Where the record is unclear, the court of review must inquire into the surrounding circumstances to ascertain whether defendant did in fact occasion delay. (People v. Gooding (1975), 61 Ill. 2d 298, 335 N.E.2d 769.) In the instant case, the colloquy on September 27 presents the somewhat unusual situation in which the court initiated the discussion of a continuance and, although no express request was made therefor by defendant or his attorney, the delay in question was captioned by the court as “Motion Defendant.” The record, however, clears up any apparent ambiguity by revealing that defendant could not have proceeded to trial on that day, as his counsel was engaged in the trial of another case before the same judge. Thus, he could not have denied his need for a continuance of trial and, had the court not initiated the discussion, defendant necessarffy would have been required to request a postponement. Further, it appears to us that defendant and his counsel, by their statements, demonstrated tacit agreement to the granting of a continuance, although there was some difference of opinion as to the optimum length. In view thereof, defendant must be deemed to have agreed to the delay and to have tolled the running of the statute. (People v. Hudson (1970), 46 Ill. 2d 177, 263 N.E.2d 473; People v. Santa (1976), 36 Ill. App. 3d 289, 343 N.E.2d 512; People v. Wicks (1969), 115 Ill. App. 2d *96519, 252 N.E.2d 698; People v. Johnson (1966), 75 Ill. App. 2d 231, 220 N.E.2d 261.) More importantly, it has been specifically held that where defense counsel is engaged elsewhere, the delay is occasioned by defendant. (People v. Hairston (1970), 46 Ill. 2d 348, 263 N.E.2d 840, cert, denied, 402 U.S. 972.) This holding would be particularly applicable where, as here, the engagement is before the same judge.

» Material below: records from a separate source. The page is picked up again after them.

DFT results

With PET-MAD-S 1.6 (machine-learned potential), we obtain for CaRh₃GaGe (space group P-6m2, hexagonal) an energy of formation of -0.73 eV per atom.

Calculations on Mg₃STe₂ (space group P-3m1, trigonal) with PET-OMAD-S (machine-learned potential) yield an energy of formation of -0.99 eV per atom.

Calculations on Ge₃S₅Se (space group Cm, monoclinic) with DFT (LDA) (remark: doubtful: it includes the strain energy of another functional's geometry) yield an energy of formation of -0.31 eV per atom.

Calculations on ordered Cs₀.₅Rb₀.₅InCl₃ (space group Cm, monoclinic) with DFT-r2SCAN yield an energy of formation of -1.71 eV per atom.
Calculated properties

Q: What does HSE06+D3(BJ) give for rhombohedral WSSe (space group R3m, no. 160) (at 4 GPa)?
A: The calculated smallest direct gap is 2.331 eV.
Experiment gives WSSe (alloy, P63/mmc) an optical gap of 1.77 eV (1 layer, micro-photoluminescence peak).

Computed values

| compound | space group | system | theory | remark | result |
|---|---|---|---|---|---|
| Ag3Bi | Pm-3m | - | LAK | doubtful: differences from other cells or methods may come from unequal k-meshes, smearings or other settings | softest optical mode frequency at q = 0 (negative if unstable) 58.05 1/cm |
| 2H-WSe2 | P63/mmc | at 2 GPa | r²SCAN+D3(BJ) | - | softest optical mode frequency at q = 0 (negative if unstable) 28.04 1/cm; mean clamped-ion dielectric constant 12.32 |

First-principles data

* CdSiN$_{2}$ [R$\bar{3}$m]: RPA@r2SCAN ΔE$_{f}$ 0.43 eV atom⁻¹
* GeSn$_{2}$Se$_{6}$ [C2/m]: vdW-DF-cx ΔE$_{f}$ -0.30 eV atom⁻¹
* NaAg$_{2}$YCl$_{6}$ [R$\bar{3}$]: r2SCAN+SOC ΔE$_{f}$ -1.73 eV atom⁻¹
* MnCo$_{5}$P [P4/mmm]: DFT (r2SCAN) (remark: doubtful) ΔE$_{f}$ -0.02 eV atom⁻¹
* Zr$_{4}$Ge$_{2}$CN [P$\bar{3}$m1]: DFT (r2SCAN) ΔE$_{f}$ -1.11 eV atom⁻¹
* TaNbWSi6 [Fmm2]: rSCAN ΔE$_{f}$ -0.36 eV atom⁻¹
* LaPtGa$_{3}$ [I4mm]: r2SCAN+SOC ΔE$_{f}$ -0.91 eV atom⁻¹
* BaIrRhB$_{2}$ [I$\bar{4}$m2]: DFT (LDA) ΔE$_{f}$ -0.56 eV atom⁻¹
* YPt$_{3}$B [P4mm]: PET-OMAD-S (machine-learned potential) ΔE$_{f}$ -0.92 eV atom⁻¹
* In$_{7}$As$_{2}$Sb$_{5}$ [R3m]: WC (remark: doubtful: it includes the strain energy of another functional's geometry) ΔE$_{f}$ -0.09 eV atom⁻¹
* Cu$_{3}$ScIn$_{2}$O$_{6}$ [C2/m]: DFT (r2SCAN) ΔE$_{f}$ -1.76 eV atom⁻¹
* BaPtCu [P$\bar{6}$m2]: hybrid DFT (HSE06) (remark: doubtful: it includes the strain energy of another functional's geometry) ΔE$_{f}$ -0.49 eV atom⁻¹
* chalcopyrite-type ZnSiP$_{2}$: hybrid DFT (HSE06) ΔE$_{f}$ -0.39 eV atom⁻¹ [experiment: formation enthalpy -123.9 kJ/mol]
* KB2TaO6 [R-3]: r2SCAN+D3(BJ) (remark: doubtful: it includes the strain energy of another functional's geometry) ΔE$_{f}$ -2.78 eV atom⁻¹
* MnRu$_{2}$Al [R$\bar{3}$m]: PET-OMat-S (machine-learned potential) ΔE$_{f}$ -0.40 eV atom⁻¹
* MgHg2ZnSe4 [P-42m]: PET-OMat-S (machine-learned potential) ΔE$_{f}$ -0.57 eV atom⁻¹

Compound & Symmetry & Case & Functional & Result \\
\hline
tetragonal CaCu4Zn4(101) & I4/m, no. 87 & 15.1 Å film & HSE06 hybrid DFT & WF 4.05 eV \\
BaAgF6 & C2/m & (010) surface, 3.8 Å film & r2SCAN meta-GGA & surface energy σ 0.25 J/m^2 \\
tetragonal Ta2WMn(110) & P4/mmm, no. 123 & 4.4 Å film & GGA-PBEsol & surface energy σ 3.06 J/m^2 \\
tetragonal Zr2Rh2In(100) & P4/mbm, no. 127 & 7.5 Å film & r2SCAN+D3(BJ)-ATM+SOC & WF 3.58 eV \\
With r2SCAN with HSE06 band edges, we obtain for N on S's site in AgMg2InS4 (I-42m) a spectral width of the emission at T = 300 K (e⁻ capture, initial q = 0) of 0.35 eV.
Calculations on Hf-site Cd in polar orthorhombic HfO2 (Pca21, No. 29) with r2SCAN with HSE06 band edges (remark: further charges may be stable) yield a spectral width of the emission at T = 300 K (e⁻ capture, initial q = -1) of 0.62 eV.
With r2SCAN with HSE06 band edges, we obtain for La on Ca's site in CaTiSiO5 (C2/c) (remark: further charges may be stable) an emission bandwidth at 300 K for hole capture by a center of charge 0 of 0.72 eV.
With HSE06, we obtain for antisite Se on the Zn sublattice in cubic Zn7MgSe8 (F-43m, No. 216) (site 4b at 0.5 0.5 0.5) a spectral width of the emission at T = 300 K (e⁻ capture, initial q = +1) of 0.39 eV.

Simulation summary

Sn<sub>3</sub>PbRb<sub>8</sub>Te<sub>12</sub> (space group C2, No. 5), neutral Te-site vacancy | HSE06+D3 | change of the net moment by a vacancy: 0.00 μB
Be<sub>2</sub>SeS (space group R3m, No. 160) | hybrid DFT (HSE06) | energy of formation: -1.0 eV per atom
AlGaS<sub>3</sub> (space group P321, No. 150), scheme: MBD-FI, parts: layers | HSE06+TS (on r2SCAN+rVV10's structures) | exfoliation energy in HSE06+TS: 19.7 meV/Å²
Ca<sub>4</sub>BaO<sub>5</sub> (space group R-3m, No. 166), N substituting for O | the study of a defect (r2SCAN, against HSE06's band edges) | defect's formation energy in mid-gap, under the growth that favours it: 1.43 eV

Calculated properties

Crystal, Symmetry, System, Functional, Workfunction [eV]
LiCdBi, Pnma, (100) surface, r²SCAN+rVV10, 3.76
(112)-oriented Al9Ir2La surface, I4_1/amd, -, DFT-r2SCAN, 4.05
AuIn2, Fm-3m, (331) surface, r²SCAN+rVV10, 4.30
(201)-oriented NbSn surface, P2_13, -, DFT-r2SCAN, 4.29
(111)-oriented B2Ru2Sr surface, Fddd, -, DFT-r2SCAN, 2.62
(100)-oriented Ge2InPr2 surface, P4/mbm, -, DFT-r2SCAN, 3.68
(10-12)-oriented BaPtZn surface, P6_3/mmc, -, DFT-r2SCAN, 2.81
(110)-oriented CGaTi3 surface, Pm-3m, -, DFT-PBEsol, 2.70
(010)-oriented Bi2La3Te surface, Immm, -, r²SCAN+rVV10, 3.09
Mg2PdCd2, I4/mmm, (001) surface, DFT-r2SCAN, 3.86
(110)-oriented Cu2Nb3 surface, I4/mmm, -, DFT-PBEsol, 4.62
(20-1)-oriented Ca3NiSn3 surface, C2/m, spin-paired calculation, DFT-r2SCAN, 2.70
(100)-oriented BNiTa4 surface, P4/mcc, spin-paired calculation, DFT-r2SCAN, 4.07
(100)-oriented AgBa8N8O16Ta7 surface, P4mm, -, DFT-r2SCAN, 5.51
(23-1)-oriented ordered TiGe0.25Si1.75 surface, P-1, -, DFT-r2SCAN, 4.48
(201)-oriented HfIn surface, P4/mmm, -, r²SCAN+rVV10, 4.05
Sr8LuHf7N16, C2/m, (12-1) surface, DFT-r2SCAN, 3.22
(10-2)-oriented C3Co2Tb4 surface, P2/m, -, DFT-r2SCAN, 3.76
(114)-oriented AlTi5Zn2 surface, I4/mmm, -, DFT-r2SCAN, 4.38
(20-1)-oriented Ge2Re surface, C2/m, -, DFT-r2SCAN, 4.57
(10-13)-oriented Al4Pr3Si6 surface, P-3m1, -, DFT-r2SCAN, 3.54
MnFe2Ge3, Cmmm, (001) surface, DFT-r2SCAN, 5.00
(10-12)-oriented CLa5Sn3 surface, P6_3/mcm, -, DFT-r2SCAN, 2.61
(107)-oriented La4O2Si surface, I4/mmm, -, DFT-r2SCAN, 2.80
(10-12)-oriented LaNiZn surface, P-62m, spin-paired calculation, DFT-r2SCAN, 2.98
GdMgNi4, F-43m, (110) surface, DFT-r2SCAN, 3.90
B2 NiGa, Pm-3m, "(110) surface, no spin", DFT-r2SCAN, 4.84
(221)-oriented IrMoTi2 surface, Fm-3m, -, r²SCAN+rVV10, 3.98
(171)-oriented CuHf2Si4 surface, Cmcm, -, DFT-r2SCAN, 4.45
(11-21)-oriented Be5Hf surface, P6/mmm, -, DFT-r2SCAN, 4.65
(10-11)-oriented Pt3Te8 surface, R-3, -, r²SCAN+rVV10, 4.71
(105)-oriented NdNi2Sb2 surface, I4/mmm, spin-paired calculation, DFT-r2SCAN, 3.55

WCrSi4C6 (space group P3m1) by GGA-PBEsol => volume per atom 10.9 Å^3/atom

Defendant’s reliance upon cases such as People v. Wyatt (1962), 24 Ill. 2d 151, 180 N.E.2d 478, People v. House (1957), 10 Ill. 2d 556, 141 N.E.2d 12, People v. Uryasz (1975), 32 Ill. App. 3d 825, 336 N.E.2d 813, and People v. Moore (1975), 26 Ill. App. 3d 282, 325 N.E.2d 33, wherein defendants were discharged when the overture regarding a continuance was initiated by the court and the defense either made no reply or merely participated in setting a date, is misplaced. None of these cases involved facts similar to those in the instant case, where defense counsel was actually engaged in the trial of another case before the same judge. Although it would have been preferable had the trial court here inquired of defense counsel whether he wished to move for a postponement or whether he agreed to a continuance, it appears to us that such inquiry was not required where the circumstances surrounding the continuance clearly indicate that it necessarily was by agreement. Moreover, in the absence of any objection to “Motion Defendant” caption by the court, we believe the court could properly have assumed, in view of the engagement of his counsel, that defendant was agreeing to the continuance. We conclude that there is no merit to defendant’s argument that the running of the statute was not tolled by the continuance of September 27, 1972.

For the foregoing reasons, the judgment is affirmed.

Affirmed.

LORENZ, P. J., and BARRETT, J., concur.